Xinhua's reports, released on Thursday confirming police opened fire and injured four in self-defence in Sunday's unrest in Aba county of Sichuan Province, were amplified in a most incredible way by these "rights groups" and some Western media followed suit to slam China's human rights record and the Beijing Olympic Games.

Also amplified was the death toll.

These same "rights groups", shortly after last Friday's Lhasa riot that witnessed killings, beatings, lootings and arsons, had slammed China even for its use of warning shots and tear gas to prevent the violence.

Out of a deep-rooted bias, they refused to believe China's official media and the Chinese government.

Except, perhaps, the shooting part.

"The death toll from violent clashes between Chinese and Tibetan forces may never be known," said one report, which quoted the so-called "Tibetan government-in-exile" based in India as saying nearly 100 were confirmed dead.

"The unrest has alarmed China, keen to look its best in the run-up to the Aug. 8-24 Olympic Games in Beijing when it hopes to show the world that it has arrived as a world power," said another report.

One question please: why do I sense schadenfreude here? And a bizarre pleasure in witnessing the turmoil of others.

I wonder what other countries would have done had such riots and crimes happened on their soil. How many would have acted in so restrained a manner?

It's always easy to criticize other people, before you are put in their shoes.

The rioters, when they beat up civilians and the armed police officers with stones, clubs and bottles, were apparently testing the limits of the Chinese government.

An elderly Tibetan woman cried when she saw blood gushing from an officer's hand. "Why didn't you fight back?" she asked.

The man answered, "Because I hope blood could arouse their conscience."

Latest counts by the Tibetan regional government said 325 people were injured and 13 innocent people died in the riot.

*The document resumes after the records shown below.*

Machine-learning estimates, not calculations

compound, space group, case, functional, remark, result
bixbyite In2O3, Ia-3, Br on the O sublattice paired with As occupying one O site at nearest-neighbour distance, ML-estimated HSE06, shallow levels aren't counted, energy of the +4/+2 transition above the valence band top 1.27 eV
β-Ga2O3, -, antimony atom occupying a gallium site beside niobium in place of one gallium atom, estimated HSE06, shallow levels aren't counted, ε(+1/0) referenced to the valence band edge 3.58 eV
diamond cubic Si, -, Sb at a site normally held by Si in the first coordination shell of Pd occupying one Si site, ML-estimated HSE06, shallow levels aren't counted, (0/-1) level measured from the valence band maximum 1.01 eV
antiferrodistortive SrTiO3, -, Be_Ti-S_O pair, ML-estimated HSE06, shallow levels aren't counted, +2/0 level relative to the VBM 1.59 eV
wurtzite ZnO, -, Al on Zn's site next to interstitial Zn, ML-estimated HSE06, shallow levels aren't counted, ε(+3/+1) above the valence band maximum 2.34 eV
sphalerite ZnSe, -, vacancy on the Se sublattice directly beside Ti at a site normally held by Zn, ML-HSE06, shallow levels aren't counted, ε(+2/+1) − E_V 1.13 eV
anatase TiO2, I41/amd, vacant O site complexed with the vanadium interstitial, ML-estimated hybrid DFT (HSE06), shallow levels aren't counted, transition level above valence band (+5/+4) 2.51 eV
α-Al2O3, -, nearest-neighbor pair of interstitial Co and Hf at an Al site, ML-HSE06, shallow levels aren't counted, position of the +3/+2 level above the VBM 2.68 eV
h-BN, -, La at a site normally held by B as a nearest neighbour of Si occupying one B site, ML-estimated HSE06, shallow levels aren't counted, +1/0 level relative to the VBM 3.32 eV
InGaZnO4, P2/m, "Hf in place of one In atom beside Be at a Ga site, an ordered alloy", surrogate HSE06, shallow levels aren't counted, "+1/0 level, VBM-referenced 0.47 eV"
cubic Y2O3, Ia-3, complex of As occupying one O site and a single C atom replacing Y at nearest-neighbour separation, ML-estimated HSE06, shallow levels aren't counted, E(-2/-4) − E_VBM 5 eV
rhombohedral LaAlO3, -, first-neighbour pair formed by Si on the Al sublattice and Na at a site normally held by La, surrogate HSE06, shallow levels aren't counted, location of ε(+2/+1) above the valence band edge 0.06 eV
monoclinic ZrO2, P21/c, Ag on Zr's site next to B on Zr's site, estimated HSE06, shallow levels aren't counted, energy of the 0/-1 transition above the valence band top 1.03 eV
HfSiO4, I41/amd, complex of interstitial Be and interstitial H, estimated HSE06, shallow levels aren't counted, transition level for -1/-3 relative to the VBM 7.04 eV
"In0.5Ga0.5As, with In and Ga in alternate (001) planes (the real alloy is mostly random)", -, W replacing a Ga atom beside Cu on the In site, estimated HSE06, shallow levels aren't counted, ε(+1/0) − E_V 0.14 eV
zinc-blende GaP, -, Sr in place of one Ga atom beside a Be atom occupying a Ga site, ML-estimated HSE06, shallow levels aren't counted, 0/-1 charge-state transition energy above the VBM 0.39 eV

The Dalai Lama and his clique say they want freedom and human rights. The rioters apparently don't have such lofty goals.

Ask what Canadian citizen John Kenwood thought of the riot after he saw at least five people being attacked by the mob, including a motorcyclist in his 20s whom he thought was beaten to death.

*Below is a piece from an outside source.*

Surrogate-model predictions

P63/m Ti3Se4(10-10) on Pm-3m YZn(110) by surrogate r2SCAN+rVV10 → work per unit area to separate the interface into two free surfaces 1.9 J m⁻²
These calculated values have been blurred a little, so none is exact.

Density functional theory with approximate HSE06 puts the binding energy of the complex for neutral pair from neutral constituents (energy cost of separating the pair) for the carbon-tin pair (C_Ge–Sn_Ge) in α-germanium at about 0.36 eV.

Until recently, the Dalai Lama clique had insisted what happened in Lhasa had been "peaceful protests".

If these were "peaceful protests", then what is violence?

If the "rights groups" really care about human rights, why don't they stand out for the rights of the innocent victims? Or maybe they don't believe that all human beings are equal?

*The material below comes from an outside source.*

Surrogate-model predictions

Calculations on the Fe_Hf–C_O pair in monoclinic HfO2 (space group P2_1/c) with surrogate HSE06 yield a binding energy (positive if they attract) (between neutral defects) of 4.08 eV.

Do they know among the 13 civilians killed were five young women who were burned or suffocated to death in fires the rioters had started in downtown Lhasa garments shops where they worked? The oldest was 24, the youngest just 18.

Do they feel the grief of store keeper Liu Guobing and his wife, whose 20-year-old daughter was engulfed in fire because she hadn't risked her life by jumping out of the window of their second-storey shop?

But who was there to claim their rights?

Sometimes mere eloquence doesn't help.